Like any self-respecting fashionista, Brooks has his no-nos when it comes to his ties.

“I won’t wear jeans when I wear ties. Or pullovers. And I try not to wear sneakers,” said Brooks.

Junior Sterling Sheffield said Brooks always has a different look.

“Sometimes, he’ll have an NFL team on his tie. Other times he’ll wear a colorful tie or a nice striped tie. Sometimes it’s business, sometimes it’s a little fun,” said Sheffield.

Brooks’ fashion flair definitely seems to rub off on those around him.

“He is an example of a kid who loves life, who loves where he’s at,” said UMaine head coach Joe Harasymiak. “He’s an unbelievable kid. He takes advantage of every opportunity he has. He’s a great representative of our program.”

Brooks also takes pride in his efforts on the football field. He has started every game since his redshirt freshman (second) season. He was a tackle for two years before moving to guard in 2016.

“He has been a warrior for us,” said Harasymiak. “He’s never hurt and even if he is, he fights through it. He has been a staple in the trenches for us.”

“He has never even missed a practice since I’ve been here,” said Coen, UMaine’s second-year offensive coordinator. “That’s very, very rare for an offensive lineman.”

Brooks said he has learned to take good care of his body and get rest to help avoid or recover from minor injuries.

“He’s the hardest-working guy out there,” said Picucci. “He’ll do anything you ask him. He’s everything you want in a football player.”

Brooks and his fellow offensive linemen have allowed only one sack this season and surrendered just 14 last year — tied for fourth fewest among the 12 Colonial Athletic Association teams.
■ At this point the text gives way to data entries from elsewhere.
Relaxed structures: MoFe4Pt

One point defect at a time was put into MoFe4Pt: Mo vacancy; Fe-on-Pt antisite. The perfect cell has 24 atoms. Its lattice was held, and the atoms relaxed.

MoFe4Pt (F-43m), spin-polarized, relaxed in r2SCAN (doubtful):
{"group": "F-43m", "cell": {"a": 6.743}, "sites": [["Fe", "16e", 0.1257, 0.1257, 0.6257], ["Mo", "4a", 0, 0, 0], ["Pt", "4c", 0.25, 0.25, 0.25]]}

MoFe4Pt (F-43m), spin-polarized, relaxed in PBEsol (doubtful):
{"group": "F-43m", "cell": {"a": 6.589}, "sites": [["Fe", "16e", 0.1247, 0.1247, 0.6247], ["Mo", "4a", 0, 0, 0], ["Pt", "4c", 0.25, 0.25, 0.25]]}

MoFe4Pt (F-43m), spin-polarized, relaxed in r2SCAN+rVV10 (doubtful):
{"group": "F-43m", "cell": {"a": 6.718}, "sites": [["Fe", "16e", 0.1257, 0.1257, 0.6257], ["Mo", "4a", 0, 0, 0], ["Pt", "4c", 0.25, 0.25, 0.25]]}

A neutral Mo vacancy in MoFe4Pt (F-43m), 24-atom cell, spin-polarized, relaxed in r2SCAN (doubtful):
{"group": "P-43m", "cell": {"a": 6.743}, "sites": [["Fe", "4e", 0.3738, 0.3738, 0.6262], ["Fe", "12i", 0.1245, 0.1245, 0.6258], ["Mo", "3c", 0, 0.5, 0.5], ["Pt", "4e", 0.2481, 0.2481, 0.2481]]}

A neutral Mo vacancy in MoFe4Pt (F-43m), 24-atom cell, spin-polarized, relaxed in PBEsol (doubtful):
{"group": "P-43m", "cell": {"a": 6.589}, "sites": [["Fe", "4e", 0.3755, 0.3755, 0.6245], ["Fe", "12i", 0.1252, 0.1252, 0.6249], ["Mo", "3c", 0, 0.5, 0.5], ["Pt", "4e", 0.2493, 0.2493, 0.2493]]}

A neutral Mo vacancy in MoFe4Pt (F-43m), 24-atom cell, spin-polarized, relaxed in r2SCAN+rVV10 (doubtful):
{"group": "P-43m", "cell": {"a": 6.718}, "sites": [["Fe", "4e", 0.3739, 0.3739, 0.6261], ["Fe", "12i", 0.1244, 0.1244, 0.626], ["Mo", "3c", 0, 0.5, 0.5], ["Pt", "4e", 0.248, 0.248, 0.248]]}

A neutral Fe-on-Pt antisite in MoFe4Pt (F-43m), 24-atom cell, spin-polarized, relaxed in r2SCAN (doubtful):
{"group": "P-43m", "cell": {"a": 6.743}, "sites": [["Fe", "1b", 0.5, 0.5, 0.5], ["Fe", "4e", 0.1235, 0.1235, 0.8765], ["Fe", "12i", 0.1255, 0.3749, 0.6251], ["Mo", "4e", 0.2524, 0.2524, 0.2524], ["Pt", "3d", 0, 0, 0.5]]}

A neutral Fe-on-Pt antisite in MoFe4Pt (F-43m), 24-atom cell, spin-polarized, relaxed in PBEsol (doubtful):
{"group": "P-43m", "cell": {"a": 6.589}, "sites": [["Fe", "1b", 0.5, 0.5, 0.5], ["Fe", "4e", 0.1254, 0.1254, 0.8746], ["Fe", "12i", 0.1268, 0.3758, 0.6242], ["Mo", "4e", 0.2503, 0.2503, 0.2503], ["Pt", "3d", 0, 0, 0.5]]}

A neutral Fe-on-Pt antisite in MoFe4Pt (F-43m), 24-atom cell, spin-polarized, relaxed in r2SCAN+rVV10 (doubtful):
{"group": "P-43m", "cell": {"a": 6.718}, "sites": [["Fe", "1b", 0.5, 0.5, 0.5], ["Fe", "4e", 0.1235, 0.1235, 0.8765], ["Fe", "12i", 0.1255, 0.3749, 0.6251], ["Mo", "4e", 0.2521, 0.2521, 0.2521], ["Pt", "3d", 0, 0, 0.5]]}

Relaxed point defects in MgHfSe3 (R-3)

Each is one defect in a periodic cell, named by the atoms that it adds and removes. Nearby atoms may have rearranged, and its site needn't be the most stable one. Unless it was free, the lattice is the bulk crystal's, which may come from another functional.

One interstitial Cu atom (CuHf10Mg10Se30), relaxed in r2SCAN+rVV10 with the lattice free:
51
Lattice="-6.6676 3.8431 -6.1485 -0.0016 -11.5563 -0.0154 -10.014 -21.1798 6.1352" pbc="T T T"
Mg -6.678 -3.867 -5.877
Se -8.797 -11.736 -4.724
Se -8.918 -7.615 -4.598
Se -5.447 -5.859 -4.624
Se -9.015 -3.933 -4.607
Se -5.548 -1.81 -4.645
Se -5.701 1.852 -4.619
Hf -10.032 -13.55 -3.166
Hf -6.671 -7.684 -3.214
Hf -6.628 -11.599 -3.004
Hf -10.015 -5.783 -2.963
Hf -3.333 -5.797 -2.96
Cu -9.407 -10.653 -2.728
Se -4.454 -11.695 -1.555
Se -4.342 -3.796 -1.557
Se -11.231 -19.202 -1.547
Se -11.017 -15.368 -1.523
Se -7.898 -13.428 -1.544
Se -11.155 -11.685 -1.497
Se -7.645 -9.608 -1.522
Se -4.592 -7.649 -1.529
Se -7.801 -5.938 -1.526
Mg -13.355 -15.407 -0.269
Mg -6.671 -15.42 -0.308
Mg -3.347 -9.636 -0.272
Mg -10.036 -21.129 -0.155
Mg -3.358 -13.485 0.205
Mg -13.353 -19.252 0.27
Mg -9.993 -13.484 0.292
Mg -6.673 -7.644 0.328
Se -12.356 -25.107 1.515
Se -8.902 -22.973 1.534
Se -12.234 -17.203 1.541
Se -5.551 -17.168 1.526
Se -8.805 -15.496 1.509
Se -5.667 -13.54 1.54
Se -5.458 -9.693 1.52
Se -12.132 -21.228 1.56
Se -9.01 -19.312 1.563
Hf -13.355 -23.117 2.934
Hf -6.672 -23.096 2.945
Hf -10.036 -17.331 2.988
Hf -6.743 -15.397 3.138
Hf -10.002 -21.188 3.212
Se -11.007 -30.754 4.62
Se -11.14 -27.084 4.615
Se -7.643 -24.967 4.6
Se -11.248 -23.046 4.602
Se -7.783 -21.314 4.617
Se -7.896 -17.243 4.615
Mg -9.952 -25.01 5.811

Relaxed crystal structures

TiMoS3 (P21/m), relaxed in r2SCAN:
{"group": "P2_1/m", "cell": {"a": 6.14, "b": 3.286, "c": 8.735, "beta": 105.59}, "sites": [["Ti", "2e", 0.2382, 0.25, 0.4937], ["Mo", "2e", 0.3846, 0.25, 0.8762], ["S", "2e", 0.5205, 0.25, 0.33], ["S", "2e", 0.7756, 0.25, 0.9917], ["S", "2e", 0.997, 0.25, 0.6748]]}

Ti5MoZn4 (P4/mmm), relaxed in r2SCAN:
{"group": "P4/mmm", "cell": {"a": 3.184, "c": 15.356}, "sites": [["Ti", "1a", 0, 0, 0], ["Ti", "2g", 0, 0, 0.1993], ["Ti", "2g", 0, 0, 0.4042], ["Mo", "1d", 0.5, 0.5, 0.5], ["Zn", "2h", 0.5, 0.5, 0.099], ["Zn", "2h", 0.5, 0.5, 0.3019]]}

Ti2Ta3Mo4 (P-3m1), relaxed in r2SCAN:
{"group": "P-3m1", "cell": {"a": 4.565, "c": 8.21}, "sites": [["Ti", "2d", "1/3", "2/3", 0.2163], ["Ta", "1a", 0, 0, 0], ["Ta", "2d", "1/3", "2/3", 0.57], ["Mo", "2c", 0, 0, 0.3389], ["Mo", "2d", "1/3", "2/3", 0.8909]]}

Ti2Ta3Mo4 (I4/mmm), relaxed in r2SCAN:
{"group": "I4/mmm", "cell": {"a": 3.215, "c": 28.931}, "sites": [["Ta", "2a", 0, 0, 0], ["Mo", "4e", 0, 0, 0.4446], ["Ta", "4e", 0, 0, 0.1112], ["Mo", "4e", 0, 0, 0.3329], ["Ti", "4e", 0, 0, 0.2171]]}

Ti2Ta3Mo4 (I4/mmm), relaxed in r2SCAN:
{"group": "I4/mmm", "cell": {"a": 3.214, "c": 28.632}, "sites": [["Ta", "2a", 0, 0, 0], ["Mo", "4e", 0, 0, 0.4448], ["Ti", "4e", 0, 0, 0.1105], ["Mo", "4e", 0, 0, 0.3341], ["Ta", "4e", 0, 0, 0.2188]]}

TiMo (Pm-3m), no spin, relaxed in r2SCAN:
{"group": "Pm-3m", "cell": {"a": 3.154}, "sites": [["Ti", "1a", 0, 0, 0], ["Mo", "1b", 0.5, 0.5, 0.5]]}

Ti2MoB6 (P6/mmm), relaxed in r2SCAN:
{"group": "P6/mmm", "cell": {"a": 5.27, "c": 3.194}, "sites": [["Ti", "2c", "1/3", "2/3", 0], ["Mo", "1a", 0, 0, 0], ["B", "6k", 0.3355, 0, 0.5]]}

Ti2MoB6 (P6/mmm), relaxed in r2SCAN:
{"group": "P6/mmm", "cell": {"a": 3.044, "c": 9.595}, "sites": [["Mo", "1a", 0, 0, 0], ["Ti", "2e", 0, 0, 0.3302], ["B", "4h", "1/3", "2/3", 0.17], ["B", "2d", "1/3", "2/3", 0.5]]}

Relaxed structures: GaAlN2

Biaxial strain was applied to GaAlN2 in the (100) plane. Positive strain is tensile. Indices refer to the conventional cell of the ordered crystal (Cm). On the hexagonal axes of the simpler crystal in which Al and Ga aren't told apart, (100) is of the type {0001}. The atoms and the rest of the lattice relaxed, so that the only stress is the imposed one.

“We want to be the best offensive line in the nation,” said the son of Elijah and Maureen Brooks. “We work real hard in practice to perfect our technique and come together.”

Brooks is happy with his career to date and feels he has improved every year. He was quick to point out that switching from tackle to guard was like starting all over again.

“Guard is different. I had to make some changes,” said Brooks who was a two-way tackle in high school. “I’ve got more knowledge of the plays and the technique. I’ve gotten more football smart over the years. Everything is coming easier now. I’m putting everything together.”

“He does all the little things right,” said Demby.

“It’s definitely nice running behind him,” said sophomore Josh Mack. “He always tells me to look for him in the end zone so he can pick me up.”

There were several things about UMaine that attracted Brooks when he was being recruited.

“It’s nice and quiet. (Former offensive line coach Jeff Ambrosie) was a good coach,” said Brooks, who is an accounting major. “The off-campus housing was nice and my teammates were good. And I liked the weight program.”

His decision to attend UMaine has worked out nicely for him and for the Black Bears, especially those who hadn’t given much thought to fashion.